ERIC Number: ED341632
Record Type: RIE
Publication Date: 1991-Oct
Reference Count: N/A
Teaching Visual Literacy.
Heil, Lillian H.
Until recently, little scholarly attention has been paid to the art found in children's books. This study describes a project with a fifth grade class in an effort to increase their ability to critique book illustrations. Ten slides from picture books were shown to one experimental and one control group. Students were asked to critique the illustrations by answering two questions: (1) what is the artist trying to communicate? and (2) how well did she/he succeed? One week later both groups had a debriefing session where the writer/teacher showed the slides again and rated them good or bad, giving reasons for her/his decisions. The experimental group had eight more sessions during the year. Analysis of results focused on four items: (1) children's attitudes towards the rating and debriefing sessions; (2) the experimental group's response to the eight sessions on art in picture books; (3) patterns of disagreement with expert opinion; and (4) comparison of experimental and control group's reasons for rating. By the end of the project, children were begging to give logical reasons for their ratings, with the treatment group doing so at a higher rate than the control group. Neither group, however, seemed to grasp the importance of connecting the details of the artist's skill in creating the picture with what he/she was trying to communicate. Girls seemed to like "cutesy" art better than boys and all seemed to view anything different as unrealistic, weird, or not understandable.
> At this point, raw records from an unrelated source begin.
crystal	space group	case	experiment	theory	remark	result
HfZr$_{2}$Ti$_{4}$N$_{7}$	No. 160	-	-	HSEsol	-	DOS within ~0.4 eV of E$_{F}$ 0.304 states/eV per atom
La3Ag3In	P-1	neutral B interstitial, 28-atom cell, from the pure elements	-	PBEsol	-	defect formation enthalpy ΔH$_{f}$ 0.66 eV
Cu3AsS4	P-43m	-	-	PBEsol	-	unit-cell parameter a 5.226 Å
MoN (molybdenum mononitride)	No. 194	-	-	SCAN	-	DOS within ~0.4 eV of E$_{F}$ 0.404 states/eV per atom
Sn$_{5}$Ge$_{7}$	No. 143	point defect P$_{Ge}$ (next to 1 Ge and 3 Sn), 1 in 21	-	HSE06	-	DOS within ~0.4 eV of E$_{F}$ 0.171 states/eV per atom
Cs$_{4}$TlCl$_{5}$	No. 79	neutral point defect Tl$_{i}$, 40-atom cell, from the pure elements	-	MS-PBEl	doubtful: it includes the strain energy of another functional's geometry	defect formation enthalpy ΔH$_{f}$ 1.81 eV
Y$_{3}$Pd$_{2}$Zn(10$\bar{1}$0) surface	No. 164	4.3 Å film	-	r2SCAN	-	DOS within ~0.2 eV of E$_{F}$ 0.807 states/eV per atom
CaF2-type nickel disilicide	-	-	-	r2SCAN	-	DOS within ~0.4 eV of E$_{F}$ 0.266 states/eV per atom
YNiCuZn	No. 160	neutral point defect Y$_{Cu}$, 32-atom cell	-	r2SCAN	-	mean radial displacement of the defect's first coordination shell (positive outward) 0.121 Å; maximum atomic displacement in the host lattice 0.377 Å
ZrPtPd$_{4}$	No. 216	-	-	HSE06	-	B$_{0}$ 192 GPa
Rb$_{2}$LaOsO$_{6}$(110) surface	No. 225	12.1 Å film	-	HSE12s	-	DOS within ~0.2 eV of E$_{F}$ 0.379 states/eV per atom
ZrGe$_{3}$	-	(001)-oriented film, about 10 Å thick, with Y for the outermost Zr	-	PBEsol	-	DOS within ~0.2 eV of E$_{F}$ 0.414 states/eV per atom
Cu4CaCdSi2Te8	Amm2	-	-	r2SCAN	-	formation enthalpy -0.35 eV per atom
MnAl3	P42/mnm	(100) surface, 9.3 Å film	-	PBEsol	-	E$_{surf}$ 1.87 J/m^2
HfSn$_{3}$S$_{5}$Se$_{3}$	No. 6	neutral point defect Va$_{Se}$ (next to 1 Hf and 2 Sn), 36-atom cell, from the pure elements	-	SOGGA11	doubtful: it includes the strain energy of another functional's geometry	defect formation enthalpy ΔH$_{f}$ 1.56 eV
K$_{2}$CaSn$_{2}$S$_{4}$(100) surface	No. 12	6.5 Å film	-	HISS	-	ionization potential 4.82 eV
Rb$_{2}$CdPb	No. 63	neutral point defect Va$_{Rb}$, 32-atom cell, from the pure elements	-	HSE06	doubtful: it includes the strain energy of another functional's geometry	defect formation enthalpy ΔH$_{f}$ 1.04 eV
In$_{7}$GaAs$_{4}$Sb$_{4}$	No. 6	point defect P$_{As}$ (site 4 of 4), 1 in 8	-	OFR2	doubtful: it includes the strain energy of another functional's geometry	substitution energy 0.05 eV
WV$_{2}$O$_{6}$	No. 136	-	-	LDA+U	-	net spin moment 0.45 μ_B/atom
TaW3Mo4	Immm	(010) surface, 11.2 Å film	-	r2SCAN	-	E$_{surf}$ 3.20 J/m^2
TiW$_{3}$(010) surface	No. 71	4.4 Å film	-	HSEsol	-	electron work function 4.78 eV
PtTe	No. 166	-	-	optB88-vdW	-	DOS within ~0.4 eV of E$_{F}$ 0.459 states/eV per atom
In5AlAs2Sb4	Pm	-	-	r2SCAN	-	calculated ε(lowest unoccupied) − ε(highest occupied) 0.094 eV
KN$_{2}$O$_{2}$SF$_{5}$	No. 11	point defect Se$_{S}$, 1 in 4	-	r2SCAN+D3(BJ)	-	unit-cell parameter a 5.160 Å; b-axis lattice constant 5.374 Å; average of the 6 shortest interatomic distances from the doping site 1.761 Å; relative change in volume per atom 1.799 %
elpasolite Cs$_{2}$NaErCl$_{6}$	-	point defect La$_{Er}$, 1 in 4	-	PBEsol+U	-	M$_{tot}$ per cell 9.057 μB; maximum atom-resolved spin moment 2.939 μB
Zn7S4Te3	R3m	Se substituting for Te (site 1 of 3), 1 in 9	-	optPBE-vdW	-	calculated widest gap in the density of states around E$_{F}$ 0.233 eV; calculated ε(lowest unoccupied) − ε(highest occupied) 0.233 eV
ε-titanium monoxide	-	point defect Fe$_{Ti}$ (6-fold site), 1 in 18	-	r2SCAN	-	unit-cell parameter a 4.982 Å; unit cell dimension c 2.869 Å; average of the 6 shortest interatomic distances from the doping site 2.136 Å; relative change in volume per atom 0.194 %
Ta$_{3}$W$_{2}$Ru	No. 123	-	-	PBEsol	-	min. optical phonon freq. at Γ (imag. as negative) 80.81 cm⁻¹
TaCo2Cu	Fm-3m	Mn substituting for Ta, 1 in 8	-	PBEsol	-	DOS within ~0.4 eV of E$_{F}$ 0.672 states/eV per atom; spin polarisation of the electronic states near the Fermi level 8.64 %; M$_{tot}$ per cell 3.221 μB; maximum atom-resolved spin moment 2.753 μB
MnI$_{4}$	No. 2	point defect Re$_{Mn}$, 1 in 6	-	rVV10	-	unit-cell parameter a 6.915 Å; b-axis lattice constant 7.484 Å; unit cell dimension c 7.494 Å; average of the 6 shortest interatomic distances from the doping site 2.746 Å; relative change in volume per atom 0.553 %
RuIr$_{4}$Co$_{3}$(110) surface	No. 123	3.7 Å film	-	PBEsol	-	E$_{surf}$ 3.26 J/m^2
WAlO$_{4}$	No. 47	-	WAlO4 (C2/m): volume = 9.78 Å³/atom (diffraction)	r2SCAN	-	volume per atom 10.2 Å^3/atom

The limiting effects of a constant environment of artistic sameness in the schools is considered. (KM)
Publication Type: Reports - Descriptive; Speeches/Meeting Papers
Education Level: N/A
Audience: Teachers; Researchers; Practitioners
Authoring Institution: N/A
Note: Paper presented at the Annual Meeting of the Northern Rocky Mountain Educational Research Association (Jackson, WY, October 3-5, 1991).